TASK OBJECTIVE: Repeat the entries verbatim.

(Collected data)

FrLiCuPo2 (I-4m2)

This crystal was built from FrLiZnPo2 (I-4m2; itself a constructed crystal) by replacing Zn by Cu.

r2SCAN: meta-GGA DFT (our DFT code), gave the structure
HSE06: hybrid DFT (our DFT code), relaxed for itself
PBEsol: plane-wave DFT (our DFT code), relaxed for itself
r2SCAN+D3(BJ)-ATM+SOC: meta-GGA DFT (our DFT code), relaxed for itself

Computing times, on virtual CPUs of a shared AMD EPYC server
Method | k-points | One run
r2SCAN (our DFT code) | 8×8×8 | 2.9 min on 1 CPU
r2SCAN (VASP) | 8×8×8 | not given
PBEsol (our DFT code) | 8×8×8 | 2 min on 1 CPU
r2SCAN+D3(BJ)-ATM+SOC (our DFT code) | 8×8×8 | 3.6 min on 4 CPUs
HSE06 (our DFT code) | 7×7×7 | 2.8 min on 12 CPUs
One run is the wall time to compute the 5-atom cell from scratch, at fixed geometry with those k-points, plus any analysis of its bands, orbitals and charges, which differs between methods.

Spin-orbit coupling splits the 6p bands of Po by 2 eV or more, so the gaps, masses and densities of states of a method without it are rough. HSE06 tends to make a metal's bands too wide and its moments too large, so a GGA is often nearer to measurement. The density of states is a broadened average over interpolated bands, and can be 20% or more from the value at the Fermi level itself.

The crystal is tetragonal (I-4m2). Its primitive cell in extended XYZ format, in Å:
5
Lattice="-4.4291 0 0 0 4.4291 0 2.2146 -2.2146 -8.3991" pbc="T T T"
Li 0 2.215 -4.2
Cu -2.215 0 -4.2
Po -2.215 2.215 -2.558
Po 0 0 -5.841
Fr 0 0 0

Property | r2SCAN | HSE06 | PBEsol | r2SCAN+D3(BJ)-ATM+SOC
Formation energy (eV/atom) | −0.595 | −0.580 | −0.449 | −0.573
Volume per atom (Å³) | 32.95 | 32.91 | 31.05 | 32.30
Bulk modulus (GPa) | n/a | n/a | 23 | n/a
Density of states at E_F (states/eV per atom) | 0.50 | 0.34 | 0.44 | 0.43
Shear modulus (GPa) | n/a | n/a | 10 | n/a
Debye temperature from elasticity (K) | n/a | n/a | 121 | n/a
Highest phonon at Γ (cm⁻¹) | 326 | n/a | 343 | n/a

It has no band gap in r2SCAN. It has none in HSE06 either. OFR2 in the program VASP has no result, as it failed a test of convergence.

At 0 K, r2SCAN finds no imaginary vibration at the zone centre, though HSE06 finds almost no stiffness against one strain.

Orthorhombic MgBe2H6 from first principles

This crystal was built from BeF2 (P6222) by replacing 33.3% of the Be by Zn in an ordered pattern, then replacing F by H, then replacing Zn by Mg.

PBEsol: plane-wave DFT (VASP), gave the structure
HSE06@PBE: hybrid DFT (GPAW), at the PBEsol geometry
PET-MAD-S 1.6: machine-learned potential, relaxed for itself
mBJ: DFT with a model potential (VASP), at the PBEsol geometry

Computing times, on virtual CPUs of a shared server
Method | k-points | One run
PBEsol (VASP) | 9×9×7 | not given
mBJ (VASP) | 9×9×7 | not given
HSE06@PBE (GPAW) | 5×5×4 | 4 min on 2 CPUs
PET-MAD-S 1.6 | n/a | under 1 s on 1 CPU
One run is the wall time to compute the 9-atom cell from scratch, at fixed geometry with those k-points, plus any analysis of its bands, orbitals and charges, which differs between methods.

An atom moved by 0.9 Å as the cell relaxed, so its bonds may not be those that it was built with. A machine-learned potential finds that this structure, once disturbed, distorts and gains at least 27 meV per atom. The HSE06@PBE k-mesh misses a band edge, which was reached by a step of 0.08 eV along the PBEsol bands.

data_MgBe2H6
_symmetry_space_group_name_H-M 'C222'
_symmetry_Int_Tables_number 21
_cell_length_a 4.276
_cell_length_b 8.16
_cell_length_c 4.926
_cell_angle_alpha 90
_cell_angle_beta 90
_cell_angle_gamma 90
loop_
_atom_site_label
_atom_site_fract_x
_atom_site_fract_y
_atom_site_fract_z
Mg1 0 0.5 0
Be1 0.25 0.25 0.3374
H1 0.1822 0.1098 0.1787
H2 0 0.3084 0.5

Mg has 4 H at 1.85 Å; Be has 4 H at 1.42 Å.

Band gap (eV): PBEsol gives 4.73, HSE06@PBE gives 6.05, mBJ gives 6.91
Formation energy (eV/atom): PBEsol gives −0.041, PET-MAD-S 1.6 gives −0.047
Volume per atom (Å³): PBEsol gives 9.55, PET-MAD-S 1.6 gives 11.06
Harmonic-mean hole mass (m_e): mBJ gives 1.68

In PBEsol the gap is indirect; the valence edge is mainly H s and Be p.

At 0 K, PET-MAD-S 1.6 finds it unstable, with imaginary vibration at the zone centre (down to 382i cm⁻¹).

RESPONSE:
FrLiCuPo2 (I-4m2)

This crystal was built from FrLiZnPo2 (I-4m2; itself a constructed crystal) by replacing Zn by Cu.

r2SCAN: meta-GGA DFT (our DFT code), gave the structure
HSE06: hybrid DFT (our DFT code), relaxed for itself
PBEsol: plane-wave DFT (our DFT code), relaxed for itself
r2SCAN+D3(BJ)-ATM+SOC: meta-GGA DFT (our DFT code), relaxed for itself

Computing times, on virtual CPUs of a shared AMD EPYC server
Method | k-points | One run
r2SCAN (our DFT code) | 8×8×8 | 2.9 min on 1 CPU
r2SCAN (VASP) | 8×8×8 | not given
PBEsol (our DFT code) | 8×8×8 | 2 min on 1 CPU
r2SCAN+D3(BJ)-ATM+SOC (our DFT code) | 8×8×8 | 3.6 min on 4 CPUs
HSE06 (our DFT code) | 7×7×7 | 2.8 min on 12 CPUs
One run is the wall time to compute the 5-atom cell from scratch, at fixed geometry with those k-points, plus any analysis of its bands, orbitals and charges, which differs between methods.

Spin-orbit coupling splits the 6p bands of Po by 2 eV or more, so the gaps, masses and densities of states of a method without it are rough. HSE06 tends to make a metal's bands too wide and its moments too large, so a GGA is often nearer to measurement. The density of states is a broadened average over interpolated bands, and can be 20% or more from the value at the Fermi level itself.

The crystal is tetragonal (I-4m2). Its primitive cell in extended XYZ format, in Å:
5
Lattice="-4.4291 0 0 0 4.4291 0 2.2146 -2.2146 -8.3991" pbc="T T T"
Li 0 2.215 -4.2
Cu -2.215 0 -4.2
Po -2.215 2.215 -2.558
Po 0 0 -5.841
Fr 0 0 0

Property | r2SCAN | HSE06 | PBEsol | r2SCAN+D3(BJ)-ATM+SOC
Formation energy (eV/atom) | −0.595 | −0.580 | −0.449 | −0.573
Volume per atom (Å³) | 32.95 | 32.91 | 31.05 | 32.30
Bulk modulus (GPa) | n/a | n/a | 23 | n/a
Density of states at E_F (states/eV per atom) | 0.50 | 0.34 | 0.44 | 0.43
Shear modulus (GPa) | n/a | n/a | 10 | n/a
Debye temperature from elasticity (K) | n/a | n/a | 121 | n/a
Highest phonon at Γ (cm⁻¹) | 326 | n/a | 343 | n/a

It has no band gap in r2SCAN. It has none in HSE06 either. OFR2 in the program VASP has no result, as it failed a test of convergence.

At 0 K, r2SCAN finds no imaginary vibration at the zone centre, though HSE06 finds almost no stiffness against one strain.

Orthorhombic MgBe2H6 from first principles

This crystal was built from BeF2 (P6222) by replacing 33.3% of the Be by Zn in an ordered pattern, then replacing F by H, then replacing Zn by Mg.

PBEsol: plane-wave DFT (VASP), gave the structure
HSE06@PBE: hybrid DFT (GPAW), at the PBEsol geometry
PET-MAD-S 1.6: machine-learned potential, relaxed for itself
mBJ: DFT with a model potential (VASP), at the PBEsol geometry

Computing times, on virtual CPUs of a shared server
Method | k-points | One run
PBEsol (VASP) | 9×9×7 | not given
mBJ (VASP) | 9×9×7 | not given
HSE06@PBE (GPAW) | 5×5×4 | 4 min on 2 CPUs
PET-MAD-S 1.6 | n/a | under 1 s on 1 CPU
One run is the wall time to compute the 9-atom cell from scratch, at fixed geometry with those k-points, plus any analysis of its bands, orbitals and charges, which differs between methods.

An atom moved by 0.9 Å as the cell relaxed, so its bonds may not be those that it was built with. A machine-learned potential finds that this structure, once disturbed, distorts and gains at least 27 meV per atom. The HSE06@PBE k-mesh misses a band edge, which was reached by a step of 0.08 eV along the PBEsol bands.

data_MgBe2H6
_symmetry_space_group_name_H-M 'C222'
_symmetry_Int_Tables_number 21
_cell_length_a 4.276
_cell_length_b 8.16
_cell_length_c 4.926
_cell_angle_alpha 90
_cell_angle_beta 90
_cell_angle_gamma 90
loop_
_atom_site_label
_atom_site_fract_x
_atom_site_fract_y
_atom_site_fract_z
Mg1 0 0.5 0
Be1 0.25 0.25 0.3374
H1 0.1822 0.1098 0.1787
H2 0 0.3084 0.5

Mg has 4 H at 1.85 Å; Be has 4 H at 1.42 Å.

Band gap (eV): PBEsol gives 4.73, HSE06@PBE gives 6.05, mBJ gives 6.91
Formation energy (eV/atom): PBEsol gives −0.041, PET-MAD-S 1.6 gives −0.047
Volume per atom (Å³): PBEsol gives 9.55, PET-MAD-S 1.6 gives 11.06
Harmonic-mean hole mass (m_e): mBJ gives 1.68

In PBEsol the gap is indirect; the valence edge is mainly H s and Be p.

At 0 K, PET-MAD-S 1.6 finds it unstable, with imaginary vibration at the zone centre (down to 382i cm⁻¹).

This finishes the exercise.